On Sunday, the temperatures went into the seventies. We met at Pretty Colour Lakes, bringing sandwiches and fruit, wearing shorts and t-shirts. The sun felt hot as it shone down through the leafless branches, and soon we were drawn away from the picnic tables and to the lake. We weren't the only family who had the idea for a Sunday picnic – the usually quiet park was filled with children playing in the wet sand, teenagers wading in the water, adults relaxing in the sun.
As we walked the path around the lake, a trail shaded by cedar trees and smelling of mulch, we passed a teenager fishing, some kids skipping stones, a couple walking their dog, and a group of friends sunbathing on the bank. Even though signs at the park strictly forbid swimming or even wading, the water was too tempting to resist. I could hear joyful splashes as dogs and people leaped into the cold lake.

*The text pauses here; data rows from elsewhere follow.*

Calculated properties

Formula & Symmetry & System & Theory & Volume [Å³ per atom] & measured \\
\hline
tetragonal LiLaV$_{2}$O$_{7}$ & I$\bar{4}$m2 & +1% axial strain in the [110] direction & PET-OMat-S (machine-learned potential) & 12.3 & - \\
orthorhombic KAlZr$_{2}$O$_{6}$ & Amm2 & - & DFT (PBEsol) & 18.0 & - \\
boron subarsenide (B$_{6}$As) & - & - & PET-MAD-S 1.6+D3(BJ) (machine-learned potential) & 9.1 & - \\
Au3Cu & Pm-3m & +2% uniaxial strain along [001] & r2SCAN+D4 & 16.0 & unstrained Au3Cu (Pm-3m): volume 15.76 Å³/atom (diffraction) \\
rhombohedral Ti$_{5}$W$_{3}$C$_{4}$ & R3m & (0001)-plane biaxial strain: +1% & PET-MAD-S 1.6 (machine-learned potential) & 12.9 & - \\
tetragonal Hf$_{5}$CrN$_{6}$ & P4/mmm & - & DFT (PBEsol) & 11.0 & - \\
PbCdSeTe & R3m & +0.8% uniaxial strain along [0001] & revTPSS & 28.3 & - \\
orthorhombic nickel monosilicide & Pmmn & pressurized to 12 GPa & r2SCAN meta-GGA & 10.7 & NiSi (Pnma) at ambient pressure: volume 12.10 Å³/atom (diffraction) \\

Al3As4In in Amm2, orthorhombic by HSE => calculated minimum direct band gap 1.962 eV
As2Ga3In3P4 in P3m1, trigonal by r2SCAN0 => calculated minimum direct band gap 1.871 eV
Mg2O8PbSnZn2 in C2/m, monoclinic by r2SCAN+rVV10 => calculated minimum direct band gap 1.958 eV
F4H2Hg in C2/m, monoclinic, under 6 GPa by PBE0 => calculated minimum direct band gap 5.309 eV
CsCuK4O2Se in P4/mmm, tetragonal, [001] axis strained uniaxially by +0.75% by GGA-PBEsol => calculated minimum direct band gap 1.160 eV
AlBN2 in Cm, monoclinic, under 4.5 GPa by optB88-vdW => calculated minimum direct band gap 3.580 eV
Ag2InAlSeS3 in P1 by GGA-PBEsol => calculated minimum direct band gap 0.848 eV
AlN2Sc in I4_1/amd, tetragonal, under 4 GPa by HSE => calculated minimum direct band gap 2.193 eV
chalcopyrite AgInTe2, [110] axis strained uniaxially by +1.5% by HSE => calculated minimum direct band gap 0.962 eV, energy relative to the unstrained structure 0.949 meV per atom, σ (uniaxial, tension positive) 0.596 GPa [measured: unstrained AgInTe2 (I-42d): smallest direct gap = 1.12 eV (300 K, absorption)]
r-BN, [11-20] axis strained uniaxially by +2% by sX-LDA => calculated minimum direct band gap 5.797 eV [measured: BN (hexagonal (h-BN), P63/mmc): smallest direct gap = 6.4 eV (film, 300 K, photocurrent spectroscopy)]
KHI2 in C2/c by r²SCAN => calculated minimum direct band gap 4.569 eV
AgAsSr2 in Fm-3m, cubic, same cell size and shape as Ba2AgAs by BEEF-vdW => calculated minimum direct band gap 0.164 eV
LiK2BiCl6 in R3, on the lattice of LiAg2BiCl6 by HSE => calculated minimum direct band gap 5.040 eV
Y3Sc2InN6 in C2/m, +3.6% uniaxial strain along [010], other dimensions held by TPSSh => calculated minimum direct band gap 1.368 eV
KLiMoO4 in I-4, tetragonal, same cell size and shape as LiAgMoO4 by HSE => calculated minimum direct band gap 6.131 eV
Ag2PbS2Se2Sn in C2, monoclinic by GGA-PBEsol => calculated minimum direct band gap 0.782 eV
CdO2Rb2 in Ibam, orthorhombic by r2SCANh => calculated minimum direct band gap 2.556 eV
antifluorite Li2Te in Fm-3m, cubic by r2SCAN+D3(BJ) => calculated minimum direct band gap 3.970 eV
AlBiF6 in R-3, rhombohedral by GGA-PBEsol => calculated minimum direct band gap 5.486 eV
NaSr2InI2Br4 in P1, at 0.5 GPa by r²SCAN => calculated minimum direct band gap 3.647 eV
AsNiSc in F-43m, cubic by r2SCAN0 => calculated minimum direct band gap 2.223 eV
Rb2ZrCl6 in R-3 by HSE => calculated minimum direct band gap 5.032 eV
CsNa2RbS2 in P4mm, tetragonal by HSE => calculated minimum direct band gap 3.438 eV
Ag2CdGeTe2Se2 in C2 by BLYP+D3(BJ) => calculated minimum direct band gap 0.455 eV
DFT results

rev-vdW-DF2 run on adsorbed SiH3SiH2 on Mo(110) with preadsorbed Br at 6.2 atoms/nm², A = 1.12 nm² (remark: an adsorbed state may be short-lived) finished: net Bader charge on the adsorbate = -0.52 e, work function change on adsorption = 0.12 eV, highest harmonic wavenumber of the adsorbate = 2097 cm-1
rev-vdW-DF2 run on CH3CCH2(ads) on TiN(100) with N/Ti termination finished: net Bader charge on the adsorbate = -0.57 e, work function change on adsorption (one adsorbate per 1.07 nm²) = 0.50 eV, highest harmonic wavenumber of the adsorbate = 3016 cm-1
rev-vdW-DF2 run on CH3CHCH3 adsorbed on Si-terminated C54-TiSi2(111) finished: net Bader charge on the adsorbate = -0.62 e, work function change on adsorption (one adsorbate per 1.36 nm²) = -0.31 eV, highest harmonic wavenumber of the adsorbate = 3002 cm-1
r2SCAN+rVV10 run on SiMe3(NEt2) adsorbed on hydroxylated monoclinic HfO2(-111), with 2.3 terminal OH and 2.3 bridging OH per nm², undissociated, 0.76 molecules/nm² finished: net Bader charge on the adsorbate = 0.05 e, vacuum level shift on adsorption = -0.54 eV
rev-vdW-DF2 run on SiH2 adsorbed on Si-terminated hexagonal MoSi2(10-11) (remark: some starts fell apart, so it may be short-lived) finished: net Bader charge on the adsorbate = -0.18 e, work function change on adsorption (one adsorbate per 1.07 nm²) = -0.21 eV, highest harmonic wavenumber of the adsorbate = 2114 cm-1
r2SCAN+rVV10 run on N2H4 adsorbate on non-crystalline SiO2 with an areal density of 4.1 OH groups per nm², undissociated, 0.69 molecules/nm² (remark: one small patch, and a learned potential made the glass; the surface is metastable, as it has a lower form) finished: net Bader charge on the adsorbate = 0.13 e, vacuum level shift on adsorption = -0.13 eV
r2SCAN+rVV10 run on hexafluorobutadiene adsorbed on hydroxylated α-Al2O3(0001), with 15.3 bridging OH per nm², undissociated, 0.73 molecules/nm² finished: net Bader charge on the adsorbate = -0.04 e, vacuum level shift on adsorption = 0.08 eV
r2SCAN+rVV10 run on H-capped diamond(111) (one H on every first-layer C) with adsorbed SiCl4, undissociated, 1.14 molecules/nm² finished: net Bader charge on the adsorbate = -0.01 e, vacuum level shift on adsorption = -0.05 eV
rev-vdW-DF2 run on HfNI(ads) on HfN(100) with Hf/N termination (remark: the program warned about an electronic state) finished: net Bader charge on the adsorbate = -0.84 e, work function change on adsorption (one adsorbate per 1.03 nm²) = 1.08 eV, highest harmonic wavenumber of the adsorbate = 726 cm-1
r2SCAN+rVV10 run on CH4/NiAl(110) adsorption system with a bare substrate, undissociated, 1.08 molecules/nm² finished: net Bader charge on the adsorbate = -0.02 e, work function change on adsorption = -0.08 eV
rev-vdW-DF2 run on atomic N on NH-precovered Rh(111) (4.0 NH/nm²), A = 1.01 nm² finished: net Bader charge on the adsorbate = -0.69 e, work function change on adsorption = 0.06 eV, highest harmonic wavenumber of the adsorbate = 541 cm-1
rev-vdW-DF2 run on CHCHCHC/W(110) finished: net Bader charge on the adsorbate = -1.86 e, work function change on adsorption (one adsorbate per 1.14 nm²) = -0.38 eV, highest harmonic wavenumber of the adsorbate = 3033 cm-1
rev-vdW-DF2 run on CH3CHCHC/Mo3Si(110) (Si-terminated) finished: net Bader charge on the adsorbate = -1.83 e, work function change on adsorption (one adsorbate per 1.35 nm²) = -0.24 eV, highest harmonic wavenumber of the adsorbate = 2995 cm-1
rev-vdW-DF2 run on CH3C(O)NCH/Ru(0001) finished: net Bader charge on the adsorbate = -0.68 e, work function change on adsorption (one adsorbate per 1.02 nm²) = -1.05 eV, highest harmonic wavenumber of the adsorbate = 3070 cm-1
rev-vdW-DF2 run on Sc(CH3C(O)CHC(CH2)O)(acac)2 adsorbed on Al/Sc-terminated Al3Sc(111), acac: acetylacetonate finished: net Bader charge on the adsorbate = -3.94 e, work function change on adsorption (one adsorbate per 2.03 nm²) = -0.92 eV, highest harmonic wavenumber of the adsorbate = 3108 cm-1
rev-vdW-DF2 run on CCHCHCC(ads) on CoAl(110) with Al/Co termination finished: net Bader charge on the adsorbate = -1.64 e, work function change on adsorption (one adsorbate per 0.91 nm²) = -0.56 eV, highest harmonic wavenumber of the adsorbate = 3085 cm-1
r2SCAN+rVV10 run on trisilylamine adsorbed on hydroxylated monoclinic ZrO2(-111), with 4.5 bridging OH per nm², undissociated, 0.75 molecules/nm² finished: net Bader charge on the adsorbate = 0.17 e, vacuum level shift on adsorption = 0.40 eV
r2SCAN+rVV10 run on SiH4 adsorption on GaAs(110) bearing Ga–OH and As–H terminations, one per top atom, undissociated, 0.74 molecules/nm² (remark: the surface is metastable, as it has a lower form) finished: net Bader charge on the adsorbate = 0.00 e, vacuum level shift on adsorption = 0.04 eV
rev-vdW-DF2 run on CHCHCCH/NiSi(010) (Ni/Si-terminated, axis convention b < a < c) finished: net Bader charge on the adsorbate = -2.07 e, work function change on adsorption (one adsorbate per 1.16 nm²) = -0.43 eV, highest harmonic wavenumber of the adsorbate = 3038 cm-1
rev-vdW-DF2 run on OH adsorbed on Al-terminated θ-CuAl2(001) precovered with 13.7 O per nm², 1.46 nm² cell (remark: the surface itself rearranges; the layer rearranges into a lower form than its reference; the layer has a lower arrangement that the search missed; may include a further rebuilding of the surface) finished: net Bader charge on the adsorbate = -0.86 e, work function change on adsorption = -0.22 eV, highest harmonic wavenumber of the adsorbate = 3712 cm-1
r2SCAN+rVV10 run on adsorbed HI on bare Co(0001), undissociated, 1.19 molecules/nm² (remark: at best metastable, as a reacted form is lower in r2SCAN+rVV10) finished: net Bader charge on the adsorbate = 0.06 e, work function change on adsorption = -0.90 eV, magnitude of the adsorbate's Hirshfeld spin moment = 0.03 μB
rev-vdW-DF2 run on Ta(CH3O)2N adsorbed on N-terminated ε-TaN(10-11) finished: net Bader charge on the adsorbate = -0.82 e, work function change on adsorption (one adsorbate per 1.12 nm²) = -0.47 eV, highest harmonic wavenumber of the adsorbate = 3014 cm-1
r2SCAN+rVV10 run on NMe3 adsorbed on Si(100)-(2×1), with one Cl on each dimer atom, undissociated, 0.85 molecules/nm² finished: net Bader charge on the adsorbate = 0.03 e, vacuum level shift on adsorption = -0.24 eV
r2SCAN+rVV10 run on AlCl3/NiO(100) adsorption system with a bare substrate, undissociated, 0.73 molecules/nm² (remark: no Hubbard U) finished: net Bader charge on the adsorbate = 0.12 e, vacuum level shift on adsorption = 0.59 eV, magnitude of the adsorbate's Hirshfeld spin moment = 0.03 μB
DFT results

With PBEsol, we obtain for the (110) surface of MnPtSb in F-43m (8.7 Å film) a mean nearest-neighbor separation of 2.591 Å, a z_max − z_min of the slab's atomic positions of 6.890 Å and a smallest interatomic separation of 2.496 Å.

Calculations on Ge3Sn3N8 in Pm with PBE (remark: doubtful: it includes the strain energy of another functional's geometry) yield an E_f of 0.23 eV atom⁻¹.

With PBE, we obtain for ZrTiSi2 in Pmn21 an average volume per atom of 16.4 Å^3/atom.

With PBE, we obtain for SnSi2Ge in Cm an excess enthalpy over a mechanical mixture of R3m SnSi3 and R3m SnGe3 of 17.29 meV atom⁻¹.

With PBE+D4, we obtain for a sheet of CuAlAsI in R3m (1 layer) a computed VBM–CBM gap of 0.00 eV.

With WC, we obtain for a neutral Se-on-Sb antisite (3-fold site) in a sheet of Bi2Sb2Se3Te3 (20-atom cell) (remark: doubtful) a work function of 5.30 eV.

Calculations on the (11-20) surface of KYS2 in R-3m (10.1 Å film) with r2SCAN+D3(BJ) yield an ionization potential of 4.65 eV.

With PBEsol, we obtain for L12 PtNi3 in Pm-3m a bulk modulus B0 of 235 GPa.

Computed values

Q: What does HSE06 give for interstitial H in NbS3 [P21/c]?
A: The transition level above valence band (0/-1) is 0.71 eV and the transition level below conduction band (0/-1) is 0.39 eV.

Calculated properties

We ran PBE+D3(BJ) on bulk Janus 3R-MoSSe (+2% uniaxial deformation along [11-20]) and found that its hole effective mass (harmonic mean over directions) is 0.717 m0, its E(ε) − E(0) is 4.013 meV per atom and its axial stress under uniaxial loading (tensile positive) is 3.551 GPa.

Simulation summary

formula & space group & case & theory & remark & magnetization M [μ_B/atom] & lab value \\
\hline
CoIr & R$\bar{3}$m & (0001) face, 8.3 Å film & r²SCAN & - & 1.43 & - \\
CrNbSi & P$\bar{6}$2m & (10$\bar{1}$0) face, 11.4 Å film & HSEsol & - & 0.39 & - \\
IrNi5 & Amm2 & - & HSE06 & - & 0.90 & - \\
AlNiRh$_{2}$ & Fm$\bar{3}$m & (110) face, 4.2 Å film & HSE06 & - & 0.55 & - \\
NaCl-type plutonium monophosphide & - & - & r²SCAN & - & 2.50 & saturation moment per atom 0.385 μB (NaCl type, extrapolated to 0 K) \\
Mn$_{3}$LaGe$_{2}$ & P6$_{3}$/mmc & (10$\bar{1}$0) face, 3.5 Å film & PBEsol & - & 1.85 & - \\
FeCoNi4 & Pmm2 & (110) surface, 8.0 Å film & r²SCAN+rVV10 & - & 1.29 & - \\
Cd$_{6}$GdLa & P$\bar{6}$m2 & - & HSE06 & - & 0.93 & - \\
FeCr$_{4}$Nb$_{5}$ & P4/mmm & - & r²SCAN & - & 0.30 & - \\
Co$_{3}$Mn & I4/mmm & (100) face, 3.5 Å film & HSEsol & - & 2.50 & - \\
PtVTiSe$_{6}$ & Cm & two-dimensional crystal, 1 layer & r²SCAN+D3(BJ) & - & 0.12 & - \\
GaNi$_{8}$Pt$_{2}$ & C2/m & (001) face, 10.9 Å film & r²SCAN & - & 0.56 & - \\
VTi$_{3}$Te$_{8}$ & R$\bar{3}$m & two-dimensional crystal, 2 layers & rVV10 & - & 0.10 & - \\
CoC$_{4}$N$_{2}$H$_{8}$O$_{4}$ & C2/m & two-dimensional crystal, 2 layers & r²SCAN+D3(BJ) & - & 0.16 & - \\
PdMnYSi$_{2}$ & - & slab model of the (100) surface, about 8 Å thick, with Fe for the outermost Mn & LDA & doubtful: the run may have ended in a false, metastable or unconverged electronic or spin state & 0.30 & - \\
ReAgKBrCl$_{5}$ & P1 & - & r²SCAN & - & 0.33 & - \\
{"formula": "orthorhombic TiSi(001) contact to orthorhombic Cu2CdGeS4(010)", "xc": "r2SCAN+rVV10 with HSE06 band edges", "remark": "this method failed a lab check: a barrier's change between two metals on one substrate", "electron injection barrier [eV]": 0.94, "hole injection barrier [eV]": 0.75}
{"formula": "Ni3Sn4/c-BN(110) metal-semiconductor junction", "xc": "r2SCAN with HSE06 band edges", "remark": "this method failed its lab check", "electron injection barrier [eV]": 2.36, "hole injection barrier [eV]": 3.42}
{"formula": "V3Rh on diamond(111)", "xc": "r2SCAN with HSE06 band edges", "remark": "this method failed its lab check", "electron injection barrier [eV]": 3.84, "hole injection barrier [eV]": 1.46}
{"formula": "cubic HoS(100) contact to orthorhombic Ag5SbS4(010)", "xc": "r2SCAN+rVV10 with HSE06 band edges", "remark": "this method failed a lab check: a barrier's change between two metals on one substrate; 4f levels left out", "electron injection barrier [eV]": 0.09, "hole injection barrier [eV]": 1.39}
{"formula": "ZrOs/GaP(100) metal-semiconductor junction", "xc": "r2SCAN with HSE06 band edges", "remark": "this method failed its lab check", "electron injection barrier [eV]": 0.88, "hole injection barrier [eV]": 1.36}
{"formula": "orthorhombic YGe(010) contact to orthorhombic AgCu2PS4(010)", "xc": "r2SCAN+rVV10 with HSE06 band edges", "remark": "this method failed a lab check: a barrier's change between two metals on one substrate", "electron injection barrier [eV]": 1.87, "hole injection barrier [eV]": 0.62}
{"formula": "HfIr3 on InGaAs2(001)", "xc": "r2SCAN with HSE06 band edges", "remark": "this method failed its lab check", "electron injection barrier [eV]": 0.11, "hole injection barrier [eV]": 0.41}
{"formula": "HfGe on ZnO(10-10)", "xc": "r2SCAN with HSE06 band edges", "remark": "this method failed its lab check", "electron injection barrier [eV]": -0.26, "hole injection barrier [eV]": 2.76}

## tetragonal PbTiO3
PBE results
remark: doubtful: it relaxed to a cell whose proportions differ from the given one's by over 8%
formation energy from the elements: -2.30 eV atom⁻¹
experiment: formation enthalpy -1198.7 kJ/mol (macedonite, 298.15 K)

## TeMoO6 (P21/m), constrained to the WMoO6 lattice
PBEsol results
nearest-neighbor distance averaged over all atoms: 1.854 Å
mean distance d_avg of the 5 nearest atoms from the Te site: 1.907 Å

## GaAlN2 (gallium aluminum nitride) (Pmn21), uniaxial strain ∥ [100]: -1.2%
PBE results
theoretical minimum direct energy gap: 2.715 eV

## hcp Hf
LDA results
DOS within ~0.2 eV of EF: 0.792 states/eV per atom

## AgBSi (P63/mmc), at 10 GPa
PBEsol results
atomic volume: 12.7 Å³ per atom

## Rb (Im-3m)
PBE results
atomic volume: 90.7 Å³ per atom
experiment: volume 88.70 Å³/atom (90 K, diffraction)

## Ca-Pb compound Ca3Pb (Pm-3m), uniaxial strain ∥ [001]: +1.6%
PBE results
⟨vF⟩: 2.416 10⁵ m/s
strain-induced change in total energy: 1.085 meV/atom
longitudinal stress in uniaxial tension (+) or compression (−): 0.673 GPa

## CdHgS2 (P-4m2), -1.5% biaxial strain in the (001) plane
PBEsol results
lattice parameter a: 4.089 Å
cell parameter along the c axis: 5.971 Å
mass density: 6.273 g/cm³
nearest-neighbor distance averaged over all atoms: 2.526 Å
shortest Cd–neighbor distance in the first coordination shell: 2.521 Å
maximum distance from Cd to its first-shell neighbors: 2.521 Å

Crystal & System & Functional & Remark & Result \\
\hline
the reaction CCHCHCHC* → CHCHCHC* + C* on Al/Sc-terminated Al3Sc(111) & - & rev-vdW-DF2 & not checked against measurements; an adsorbed atom has sunk below the surface & surface reaction energy ΔE, each adsorbate in its own cell -0.42 eV \\
Mo(110) + 0.9 F nm⁻² (terrace) & etch step *MoF3 + *F → MoF4(g) (the Mo is an adatom, and takes F from the terrace), 1.12 nm² cell & r²SCAN+rVV10 & not checked against measurements; a structure isn't fully relaxed & ΔE_reaction (product adsorbed, most stable form found) -0.34 eV \\
the reaction Al(C2H5)2Cl* → Al(C2H5)Cl* + C2H5* on Al/Ir-terminated IrAl(110) & - & r²SCAN+rVV10//rev-vdW-DF2 & this method puts whole depositions too far uphill & surface reaction energy ΔE, each adsorbate in its own cell -0.25 eV \\
Ti(0001) + 0.8 Cl nm⁻² (terrace) & etch step *Ti + *Cl → TiCl(g) (the Ti is an adatom, and takes Cl from the terrace), 1.19 nm² cell & RPBE//r²SCAN+rVV10 & not checked against measurements; its electronic state is in doubt; r2SCAN+rVV10's magnetism here may be an artefact & surface reaction energy before product desorption 0.08 eV \\
the reaction SiH2F* → SiHF* + H* on Si-terminated tetragonal MoSi2(112) & - & r²SCAN+rVV10//rev-vdW-DF2 & not checked against measurements & surface reaction energy ΔE, each adsorbate in its own cell -0.44 eV \\
step from cyclo[C(CH2)CCHCHCH]* and O* (initial state) to cyclo[C(CH)CCHCHCH]* and OH* (final state) on the Pt(111) facet & - & RPBE//rev-vdW-DF2 & not checked against measurements & surface reaction energy ΔE, each adsorbate in its own cell 0.10 eV \\
reaction RuO(Cp)* → RuO* + (Cp)* on Ru(10-15) & - & r²SCAN+rVV10//rev-vdW-DF2 & this method puts whole depositions too far uphill & surface reaction energy ΔE, each adsorbate in its own cell -0.45 eV \\
OH-terminated amorphous SiO2 (4.1 OH nm⁻²) & reaction C2F3O2* + H* → CF3COOH at a full inhibitor layer of CF3COOH (bound by CF3COOH + OH* → C2O2F3* + H2O; 3.4 per nm²), 1.45 nm² cell & optB88-vdW//r²SCAN+rVV10 & r2SCAN+rVV10 missed its lab check on layers' densities and losses; one patch of a glass that a learned potential made; the adsorbed product is no minimum; the slab has a lower form & energy change of reaction, with the products still adsorbed 0.54 eV; gaseous product desorption energy 0.77 eV \\
OH-terminated amorphous Al2O3 (7.2 OH nm⁻²) & reaction OH* + phenol → OPh* + H2O, 1.11 nm² cell & r²SCAN+rVV10 & not checked against measurements; one patch of a glass that a learned potential made; other bonds change too; the slab has a lower form & reaction energy between isolated reactants and isolated products -0.56 eV; gaseous product desorption energy 0.24 eV \\
bare TiN(100) slab & reaction Si2Cl6 → Si(SiCl3)Cl2* + Cl*, 1.16 nm² cell & rev-vdW-DF2//r²SCAN+rVV10 & not checked against measurements; the product is barely a minimum & ΔE, separated reactants → adsorbed products -2.58 eV \\
the reaction C2* → 2 C* on Rh(211) & - & rev-vdW-DF2 & not checked against measurements & surface reaction energy ΔE, each adsorbate in its own cell -0.57 eV \\
OH-terminated amorphous HfO2 (6.7 OH nm⁻²) & reaction [C2H5S]* + HfCp(NMe2)3 → NMe2* + [C2H5S]Hf(C5H5)(NMe2)2 (HfCp(NMe2)3 = (cyclopentadienyl)tris(dimethylamido)hafnium) at a full inhibitor layer of ethanethiol (bound by EtSH + OH* → C2H5S* + H2O; 3.3 per nm²), less one molecule per cell,, 1.19 nm² cell & ωB97M-V//r²SCAN+rVV10 & not checked against measurements; one patch of a glass that a learned potential made; the separated products may be too high & reaction energy between isolated reactants and isolated products 0.27 eV \\
reaction Al(N(CH3)2)2(Me-amd)* → Al(N(CH3)2)(Me-amd)* + N(CH3)2* on Al-terminated θ-CuAl2(001) & Me-amd: N,N'-dimethylacetamidinate & r²SCAN+rVV10//rev-vdW-DF2 & this method puts whole depositions too far uphill & surface reaction energy ΔE, each adsorbate in its own cell 0.06 eV \\
otherwise H-covered Si(001)-2×1 & reaction GeH3* + H* → GeH2* + H2(g) (elimination from an adsorbed fragment; the group's H leaves with the other site's H, and its Ge atom bonds to that site) at the two atoms of one dimer (Si-GeH3 and Si-H), 2.36 nm² cell & HSE06-D3(BJ)//r²SCAN+rVV10 with a ωB97M-V cluster correction & not checked against measurements & ΔE_rxn (separated products) 1.45 eV; ΔE_rxn (adsorbed products, before desorption) 1.37 eV; ΔE_des of the gaseous product 0.08 eV \\
reaction Al(CH3CH(CH2)CH3)3F* + TiF3* → Al(CH3CH(CH2)CH3)2F* + Ti(CH3CH(CH2)CH3)F3* on Al-terminated γ-TiAl(110) & - & optB88-vdW//rev-vdW-DF2 & this method puts whole depositions too far uphill & surface reaction energy ΔE, each adsorbate in its own cell -0.62 eV \\
SiF2N(CH3)2* → N(CH3)2* + SiF2* over Ni-terminated δ-Ni2Si (100) (b < a < c) & - & r²SCAN+rVV10//rev-vdW-DF2 & not checked against measurements & surface reaction energy ΔE, each adsorbate in its own cell 0.66 eV \\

According to DFT-PBEsol, a (10-10) slab of TaN (t ≈ 8 Å, outermost Ta atoms replaced with Zr) has a theoretical E<sub>gap</sub> of 0.00 eV.
At the PBE0@PBE level, HfZr<sub>2</sub>GeSi<sub>2</sub>N<sub>8</sub> in #6 shows a theoretical E<sub>gap</sub> of 4.09 eV.
In the lab, bulk ZrO2 (phase not stated) shows a band gap of 5.8 eV (indirect). According to HSE06@PBE, a (100) slab of rutile-type ZrO<sub>2</sub> (7.4 Å thick film) has a theoretical E<sub>gap</sub> of 5.45 eV.
According to DFT-PBE, Mg<sub>4</sub>Zn<sub>3</sub>O<sub>7</sub> in #12 has a theoretical E<sub>gap</sub> of 2.07 eV.
At the hybrid DFT (HSE06) level, a (010) slab of RuTe<sub>2</sub> (t ≈ 13 Å, outermost Te atoms replaced with Se) shows a theoretical E<sub>gap</sub> of 0.80 eV.
Measurements on InP (P63mc) find a band gap of 1.42 eV (nanostructure, 300 K, photoluminescence). According to PBE+D4, a (11-20) slab of wurtzite InP (4.2 Å thick film) has a theoretical E<sub>gap</sub> of 2.02 eV.
At the DFT (r2SCAN) level, Ga2Al3Sb5 in Imm2 shows a theoretical E<sub>gap</sub> of 1.12 eV.
At the HSE06@PBE level, Ag<sub>3</sub>SnP<sub>7</sub> in #11 shows a theoretical E<sub>gap</sub> of 1.06 eV.
At the vdW-DF level, a sheet of YNbSe4 in P2/m (1 layer) shows a theoretical E<sub>gap</sub> of 0.00 eV.
At the TPSS level, ordered AgBr<sub>0.25</sub>Cl<sub>0.75</sub> in #221 shows a theoretical E<sub>gap</sub> of 0.84 eV.
At the DFT-PBEsol level, a (110) slab of PtAl<sub>4</sub> in #87 (4.4 Å thick film) shows a theoretical E<sub>gap</sub> of 0.00 eV.
According to PBE0, the (100) surface of MgCoO2 in Pmn21 (9.8 Å film) (remark: not the ground state) has a theoretical E<sub>gap</sub> of 3.72 eV.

Computed values

OsMg₂LiH₅ (Cmc2₁, orthorhombic)
functional: DFT (r2SCAN)
ρ: 3.98 g/cm³
cohesive energy: 3.07 eV/atom

RhSeI (P3m1, trigonal)
functional: r2SCAN+D4
ρ: 6.93 g/cm³
decomposition energy (negative if stable): 76 meV/atom

Os₃Hf₄Li₄ (I4/mmm, tetragonal)
functional: DFT (r2SCAN)
ρ: 10.75 g/cm³
decomposition energy (negative if stable): 114 meV/atom
cohesive energy: 5.42 eV/atom
DOS(E_F): 0.49 per eV per atom

LaNaGe₂ (Cmcm, orthorhombic)
functional: DFT-PBE
ρ: 4.78 g/cm³
decomposition energy (negative if stable): 120 meV/atom
cohesive energy: 3.62 eV/atom
DOS(E_F): 0.28 per eV per atom

strontium selenogallate (SrGa₂Se₄) (Cccm, orthorhombic)
functional: DFT (r2SCAN)
ρ: 4.73 g/cm³
decomposition energy (negative if stable): 6 meV/atom
cohesive energy: 3.75 eV/atom

FeSb₂O₆ (P1, triclinic)
functional: r2SCAN+U
ρ: 6.10 g/cm³
decomposition energy (negative if stable): 146 meV/atom

TlLiO (P3m1, trigonal)
functional: rev-vdW-DF2
ρ: 7.80 g/cm³
decomposition energy (negative if stable): 110 meV/atom

A-site-ordered perovskite Fe₄Cu₃TbO₁₂
functional: r2SCAN+U
ρ: 6.36 g/cm³
decomposition energy (negative if stable): 18 meV/atom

It was hard to retreat from the carefree summer atmosphere of the park and return home to the usual Sunday night chores. I emptied the ice chest we had brought and left it in the kitchen, knowing we'd be using it again soon. My husband and Shaggy Hair went out to take out the garbage and came back in the house looking puzzled.
"We found the garbage cans in the ditch, still filled with garbage," my husband said. He seemed surprised by this turn of events, as if he had not been driving past those same garbage cans every time he backed out of the driveway all week long.
"Yeah, the snowplow knocked them in last week, and they were buried for a few days."
"Was that snowstorm only a week ago?"
The breeze came in through the open door. My bare arms and legs had tanned already, and Shaggy Hair's face was pink with sunburn. The snowshovels propped up against the doorway seemed entirely superfluous.
With-a-Why, Shaggy Hair Boy, and Blonde Niece.